__WORK ORDER A__.
From the passage on credit agreements and senior secured notes, list every use that the Company made of the net proceeds of the October 2010 Notes offering.
__WORK ORDER B__.
According to the passage on credit agreements and senior secured notes, on what date did Sears Domestic repay the $389 million short-term loan?

*** READING PASSAGE ***

At October 30, 2010, we had no borrowings outstanding under the Credit Agreement. We had $558 million of letters of credit outstanding under the Credit Agreement. As a result, our availability under the agreement was $1.9 billion at October 30, 2010. The majority of the letters of credit outstanding are used to provide collateral for our insurance programs.

Senior Secured Notes

In October 2010, we sold $1 billion aggregate principal amount of senior secured notes (the “Notes”), which bear interest at 6 5/8% per annum and mature on October 15, 2018. Concurrent with the closing of the sale of the Notes, the Company sold $250 million aggregate principal amount of Notes to the Company’s domestic pension plan in a private placement. The Notes are guaranteed by certain subsidiaries of the Company and are secured by a security interest in certain assets consisting primarily of domestic inventory and credit card receivables. The Company used the net proceeds of this offering to repay borrowings outstanding under the Credit Agreement on the settlement date and to fund the working capital requirements of our retail businesses, capital expenditures and for general corporate purposes.

Sears Canada Credit Agreement

In September 2010, Sears Canada entered into a five-year, $800 million Canadian senior secured revolving credit facility (the “Sears Canada Facility”). The Sears Canada Facility is available for Sears Canada’s general corporate purposes and is secured by a first lien on substantially all of Sears Canada’s non-real estate assets. Availability under the Sears Canada Facility is determined pursuant to a borrowing base formula based on inventory and account and credit card receivables, subject to certain limitations.

At October 30, 2010, we had approximately $471 million ($480 million Canadian) of borrowings outstanding under the Sears Canada Facility and classified these borrowings as short-term debt as we intend to repay outstanding amounts within the next twelve months. Amounts outstanding under the Sears Canada Credit Agreement were used primarily to fund a $389 million short-term loan to Sears Holdings. Sears Domestic repaid this loan on November 12, 2010. Availability under this agreement, given total outstanding borrowings and letters of credit, was approximately $304 million ($310 million Canadian) at October 30, 2010.

Orchard Supply Hardware LLC (“OSH LLC”) Credit Agreement

In November 2005, OSH LLC entered into a five-year, $130 million senior secured revolving credit facility (the “OSH LLC Facility”), which includes a $25 million letter of credit sublimit. The OSH LLC Facility was amended and extended in January 2010 and, as a result, available capacity was bifurcated into a $100 million tranche maturing December 2013 and a $20 million tranche maturing December 2011. The OSH LLC Facility continues to have a $25 million letter of credit sublimit. The OSH LLC Facility is available for OSH LLC’s general corporate purposes and is secured by a first lien on substantially all of OSH LLC’s non-real estate assets. Availability under the OSH LLC Facility is determined pursuant to a borrowing base formula based on inventory and account and credit card receivables, subject to certain limitations. As of October 30, 2010, there were $37 million in borrowings outstanding under the OSH LLC Facility and $8 million in outstanding letters of credit.

*** End of READING PASSAGE ***
*** DATA LISTING ***

Calculated properties

With MGGAC, we obtain for ordered ZrIr<sub>2</sub>Sn<sub>0.5</sub>Si<sub>0.5</sub> [Amm2] (SL with (m, n) = (1, 1)) a N(E) within ~0.4 eV of E<sub>F</sub> of 0.524 states/eV per atom.

Calculations on Cu3Ag3In2 [R-3m] (1 + 1 superlattice) with DFT-LDA yield a N(E) within ~0.4 eV of E<sub>F</sub> of 0.309 states/eV per atom.

Calculations on ordered Ba<sub>0.25</sub>Sr<sub>0.5</sub>Ca<sub>0.25</sub>Ir [Pm] (SL with (m, n) = (2, 2)) with r2SCAN meta-GGA yield a density ρ of 8.366 g cm⁻³, an average nearest-neighbor distance of 2.718 Å, an a of 5.662 Å, a unit-cell parameter b of 4.553 Å, a unit-cell parameter c of 17.27 Å and a lattice parameter β (conventional cell) of 90.11 degrees.

Calculations on scheelite-type BaMoO4 [I41/a] with HSE12s yield a calculated VBM–CBM gap of 5.74 eV. When BaMoO4 (I41/a) is measured, the optical gap is 4.47 eV (scheelite, powder, ball-milled 30 min at 850 rpm, crystallite size 27 nm, UV-Vis absorption).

Simulation summary

compound, symmetry, functional, remark, mixing energy relative to Cu2TeS and Cu2SeS in the Cmc21 structure [meV per atom]
ordered CuTe0.25Se0.25S0.5, P1, HSE06, doubtful: it includes the strain energy of another functional's geometry, 2.923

*** End of DATA LISTING ***

__ANSWER SECTION A__.
- Repaying borrowings outstanding under the Credit Agreement on the settlement date
- Funding the working capital requirements of its retail businesses
- Capital expenditures
- General corporate purposes

__ANSWER SECTION B__.
November 12, 2010